Fair pricing. Even though this remains a challenge to investors who provide services in low income sectors, Gas natural BAN came up with a good strategy of enlightening the families on how to use the gas appropriately to avoid high bills which they would not afford to pay and hence lose the noble service. It was an ethical and a social responsibility issue to the company; it went ahead and extended its break even duration from 68 months to 83 months while providing service to the poor. Providing the same service to regular customers took approximately 68 months to break even. With financial support from local administration like the Tigre’s municipal, connections to the neighborhood became even cheaper (Berger & Darmohraj, 2009).
BOP as vulnerable market. It is a vulnerable market because it has many risks, and the cost of running business is very high compared to the middle income market. Habitants of this segment of a market also have low purchasing power. In this case, it refers to the poor neighbourhoods of Argentina’s Buenos Aines province. Their demand power is very low but despite this, a firm can make massive profits out of their big population. It may happen by providing the service in smaller packages that are affordable and sustainable over time. Shying away from LIS areas because their purchasing power is low is unethical. Firms should come up with profitable ways of providing the essential services to the poor (Berger & Darmohraj, 2009). The products should be provided to the poor in small quantities to make it cheap and affordable, otherwise selling it in bulk would make it hard for the poor to access it.

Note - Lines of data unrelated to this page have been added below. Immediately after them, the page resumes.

We ran HSE on EuBiW2O9 in Pnma and found that its magnetization M is 0.5 μ_B/atom.

Experiment gives Co2B (I4/mcm) a volume of 8.85 Å³/atom (diffraction). When dicobalt boride (Co2B) in I4/mcm is calculated with AM05, the V/N is 8 A^3/atom.

When TiNiSn (F-43m) is measured, the Debye temperature is 417 K (calorimetric, low-temperature specific heat). We ran LAK on half-Heusler titanium nickel tin in F-43m and found that its sound velocity, longitudinal is 5.75 km/s, its vT is 3.33 km/s and its Debye temperature is 420 K.

When bytízite (Cu3SbSe3) (r2SCAN-optimized structure) is calculated with HISS, the calculated minimum direct band gap is 1.84 eV.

First-principles data

GGA-PBEsol gives CaPtPb2O6 (Cmmm) (+3% uniaxial strain along [100]) (remark: doubtful: the average over energy may be far from the value at the Fermi level itself, and can even change the other way) a DOS within ~0.2 eV of E_F of 0.298 states/eV per atom.

r²SCAN predicts that Cd3SSe2 (P3m1) has a lowest optical phonon frequency at Γ (imaginary shown as negative) of 22.16 1/cm.

PET-OMAD-S (machine-learned potential) predicts that Cu1 Hg2 S4 Sb1 (I-42m, #121) has a V/N of 24.0 Å³ per atom.

HSE predicts that B3 N4 Ti1 (Pm, #6) has a DOS within ~0.2 eV of E_F of 0.142 states/eV per atom, a VRH shear modulus G of 171.4 GPa, a Young's modulus E in the Hill approximation of 422.9 GPa, a Poisson's ratio (Hill) of 0.234, a speed of sound (longitudinal, polycrystalline) of 11.57 km s⁻¹ and a v_t (polycrystal) of 6.819 km s⁻¹.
We ran r²SCAN on LiMnH3 [Pmmn] and found that its average partial charge on lithium by Bader partitioning is 0.88 e, its average partial charge on manganese by Bader partitioning is 0.84 e and its average partial charge on hydrogen by Bader partitioning is -0.57 e.
We ran r²SCAN on Ba1 Ir3 Sn2 [P6/mmm] and found that its average partial charge on barium by Bader partitioning is 1.31 e, its average partial charge on iridium by Bader partitioning is -0.88 e and its average partial charge on tin by Bader partitioning is 0.67 e.
When parakeldyshite (Na2ZrSi2O7) [P-1] is calculated with r²SCAN, the average partial charge on sodium by Bader partitioning is 0.89 e, the average partial charge on zirconium by Bader partitioning is 2.78 e, the average partial charge on silicon by Bader partitioning is 3.32 e and the average partial charge on oxygen by Bader partitioning is -1.60 e.
We ran r²SCAN on YbTaO4 [C2/c] and found that its average partial charge on ytterbium by Bader partitioning is 2.23 e, its average partial charge on tantalum by Bader partitioning is 2.96 e and its average partial charge on oxygen by Bader partitioning is -1.30 e.
We ran r2SCAN+U on Ni3FeSn2(PO4)6 [R3] and found that its average partial charge on nickel by Bader partitioning is 1.50 e, its average partial charge on iron by Bader partitioning is 2.03 e, its average partial charge on tin by Bader partitioning is 2.68 e, its average partial charge on phosphorus by Bader partitioning is 3.89 e and its average partial charge on oxygen by Bader partitioning is -1.47 e.
When Ca1 O8 S2 Zn1 [P-3] is calculated with r²SCAN, the average partial charge on calcium by Bader partitioning is 1.71 e, the average partial charge on zinc by Bader partitioning is 1.52 e, the average partial charge on sulfur by Bader partitioning is 4.10 e and the average partial charge on oxygen by Bader partitioning is -1.43 e.
When Li1 Mn1 O4 [Cmcm] is calculated with r²SCAN, the average partial charge on lithium by Bader partitioning is 0.92 e, the average partial charge on manganese by Bader partitioning is 2.10 e and the average partial charge on oxygen by Bader partitioning is -0.75 e.
When Co2 Hf3 Rh1 [P4/mmm] is calculated with r²SCAN, the average partial charge on hafnium by Bader partitioning is 1.44 e, the average partial charge on cobalt by Bader partitioning is -1.33 e and the average partial charge on rhodium by Bader partitioning is -1.66 e.
We ran r2SCAN+rVV10 on Cu1 Er1 Sr1 Te3 [Cmcm] and found that its average partial charge on strontium by Bader partitioning is 1.49 e, its average partial charge on erbium by Bader partitioning is 1.78 e, its average partial charge on copper by Bader partitioning is 0.14 e and its average partial charge on tellurium by Bader partitioning is -1.14 e.
We ran r²SCAN on Ge2 La6 Ni1 S14 [P3] and found that its average partial charge on lanthanum by Bader partitioning is 1.95 e, its average partial charge on nickel by Bader partitioning is 0.84 e, its average partial charge on germanium by Bader partitioning is 1.44 e and its average partial charge on sulfur by Bader partitioning is -1.10 e.
We ran r2SCAN+rVV10 on Bi4 Sr3 Zn2 [C2/m] and found that its average partial charge on strontium by Bader partitioning is 1.38 e, its average partial charge on zinc by Bader partitioning is 0.08 e and its average partial charge on bismuth by Bader partitioning is -1.08 e.
When Y5Zn2Te2 [Cmce] is calculated with r2SCAN+rVV10, the average partial charge on yttrium by Bader partitioning is 1.50 e, the average partial charge on zinc by Bader partitioning is -2.12 e and the average partial charge on tellurium by Bader partitioning is -1.63 e.
We ran r2SCAN+rVV10 on As1 Ga3 Te3 [Cm] and found that its average partial charge on gallium by Bader partitioning is 0.69 e, its average partial charge on arsenic by Bader partitioning is -0.72 e and its average partial charge on tellurium by Bader partitioning is -0.45 e.
When Fe1 Hf1 Sn1 [P-62m] is calculated with r²SCAN, the average partial charge on hafnium by Bader partitioning is 1.38 e, the average partial charge on iron by Bader partitioning is -0.85 e and the average partial charge on tin by Bader partitioning is -0.53 e.
We ran r2SCAN+rVV10 on C10H4N2S2 [P-1] and found that its average partial charge on carbon by Bader partitioning is 0.14 e, its average partial charge on hydrogen by Bader partitioning is 0.14 e, its average partial charge on nitrogen by Bader partitioning is -1.28 e and its average partial charge on sulfur by Bader partitioning is 0.32 e.
When H6 Mn1 O6 Sr2 [P21/c] is calculated with r2SCAN+U, the average partial charge on strontium by Bader partitioning is 1.66 e, the average partial charge on manganese by Bader partitioning is 1.52 e, the average partial charge on oxygen by Bader partitioning is -1.36 e and the average partial charge on hydrogen by Bader partitioning is 0.55 e.
We ran r²SCAN on La2TiPt3Si4 [P-4m2] and found that its average partial charge on lanthanum by Bader partitioning is 1.60 e, its average partial charge on titanium by Bader partitioning is 1.30 e, its average partial charge on platinum by Bader partitioning is -1.82 e and its average partial charge on silicon by Bader partitioning is 0.24 e.
We ran r2SCAN+U on Cr1 O9 Sr3 Ta2 [P-3m1] and found that its average partial charge on strontium by Bader partitioning is 1.63 e, its average partial charge on chromium by Bader partitioning is 1.85 e, its average partial charge on tantalum by Bader partitioning is 2.81 e and its average partial charge on oxygen by Bader partitioning is -1.37 e.
We ran r2SCAN+rVV10 on Ac1 S4 Tl5 [C2/m] and found that its average partial charge on thallium by Bader partitioning is 0.51 e, its average partial charge on actinium by Bader partitioning is 2.04 e and its average partial charge on sulfur by Bader partitioning is -1.15 e.
When Sc5Rh3 [P63/mcm] is calculated with r²SCAN, the average partial charge on scandium by Bader partitioning is 1.34 e and the average partial charge on rhodium by Bader partitioning is -2.24 e.
We ran r²SCAN on As3 Ba1 Cu4 [P4/mmm] and found that its average partial charge on barium by Bader partitioning is 1.34 e, its average partial charge on copper by Bader partitioning is 0.22 e and its average partial charge on arsenic by Bader partitioning is -0.74 e.
When Al3 Ni2 Y1 [Cmcm] is calculated with r²SCAN, the average partial charge on yttrium by Bader partitioning is 1.56 e, the average partial charge on nickel by Bader partitioning is -2.57 e and the average partial charge on aluminum by Bader partitioning is 1.19 e.
We ran r²SCAN on La2 Mn1 Ni2 [Immm] and found that its average partial charge on lanthanum by Bader partitioning is 1.10 e, its average partial charge on manganese by Bader partitioning is -0.09 e and its average partial charge on nickel by Bader partitioning is -1.05 e.
When AcMgPtZn2 [Imm2] is calculated with r²SCAN, the average partial charge on actinium by Bader partitioning is 1.66 e, the average partial charge on magnesium by Bader partitioning is 1.47 e, the average partial charge on platinum by Bader partitioning is -1.94 e and the average partial charge on zinc by Bader partitioning is -0.60 e.
We ran r²SCAN on Cu5 Pd2 Pt1 [I4/mmm] and found that its average partial charge on palladium by Bader partitioning is -0.25 e, its average partial charge on platinum by Bader partitioning is -0.68 e and its average partial charge on copper by Bader partitioning is 0.24 e.
We ran r²SCAN on Ir2 La3 Ni1 Zn3 [P-62m] and found that its average partial charge on lanthanum by Bader partitioning is 1.40 e, its average partial charge on nickel by Bader partitioning is -0.76 e, its average partial charge on iridium by Bader partitioning is -1.56 e and its average partial charge on zinc by Bader partitioning is -0.10 e.
When V3Al [Pm-3n] is calculated with r²SCAN, the average partial charge on vanadium by Bader partitioning is 0.17 e and the average partial charge on aluminum by Bader partitioning is -0.50 e.
We ran r2SCAN+rVV10 on H1 I1 Sr1 [P4/nmm] and found that its average partial charge on strontium by Bader partitioning is 1.52 e, its average partial charge on hydrogen by Bader partitioning is -0.75 e and its average partial charge on iodine by Bader partitioning is -0.77 e.
We ran r²SCAN on Ca1 Nb2 Rh3 [P4/mmm] and found that its average partial charge on calcium by Bader partitioning is 1.29 e, its average partial charge on niobium by Bader partitioning is 1.28 e and its average partial charge on rhodium by Bader partitioning is -1.28 e.
When Sr3Ir2In2 [Pbcm] is calculated with r²SCAN, the average partial charge on strontium by Bader partitioning is 1.30 e, the average partial charge on iridium by Bader partitioning is -1.65 e and the average partial charge on indium by Bader partitioning is -0.30 e.
We ran r²SCAN on Ba1 Mg5 Pd2 [Immm] and found that its average partial charge on barium by Bader partitioning is 1.17 e, its average partial charge on magnesium by Bader partitioning is 1.14 e and its average partial charge on palladium by Bader partitioning is -3.42 e.
When HgCd(SeCN)4 [I-4] is calculated with r²SCAN, the average partial charge on mercury by Bader partitioning is 0.47 e, the average partial charge on cadmium by Bader partitioning is 1.40 e, the average partial charge on carbon by Bader partitioning is 0.79 e, the average partial charge on nitrogen by Bader partitioning is -1.40 e and the average partial charge on selenium by Bader partitioning is 0.14 e.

(b) Whether Gas Natural BAN’s LIS strategy properly addressed the specific Ethical Concern.
The company provided gas to the poor in small affordable quantities; it invested in proper gas piping network that made gas accessible to most of the people. With the help of the community and the local administrator, the cost of providing the service was reduced. For example, in Los Troncos, Las Tunas, and Los Tabanos neighborhoods, Tigre’s municipal administration provided financial support that helped in easing out the cost burden to the community. The company also offered corporate social responsibility program to the people by initiating several programs such as gas at school, breast feeding promotional program and community orchard project. Gas natural BAN properly reached out to people by raising the awareness about the gas supply, this made it to be accepted by the locals (Berger & Darmohraj, 2009).
(c) Discuss why you do or do not think Gas Natural BAN’s strategy to serve the Low-Income Sector is a BOP strategy, considering that BOP strategies use non-tradition product delivery strategies, serve as CSR strategies that impact poverty and they are profitable.
Gas Natural BAN’s strategy to serve the Low-Income Sector is a BoP strategy because it successfully served the low income sector. The company was able to provide piped gas to the people at a more convenient and efficient method than the bottled method used previously. It would not be ethical failing to provide gas to this class of people simply because the profit margin of doing business there is so small when compared to high and middle level classes. The project also helped in improving the living standards of people hence it had a direct impact on poverty. It is done by lowering the cost of energy. It paved way for other companies to provide services to these people using the same method Gas natural BAN had used. It had involved local people in solving challenges that it faced such as collecting installation fees and debts. As observed from the financial data analysis, the total net revenue from sales and service was Ar$ 492.7 in 2006 and Ar$ 559.7 in 2007. It shows the company was making profits which were increasing annually (Berger & Darmohraj, 2009).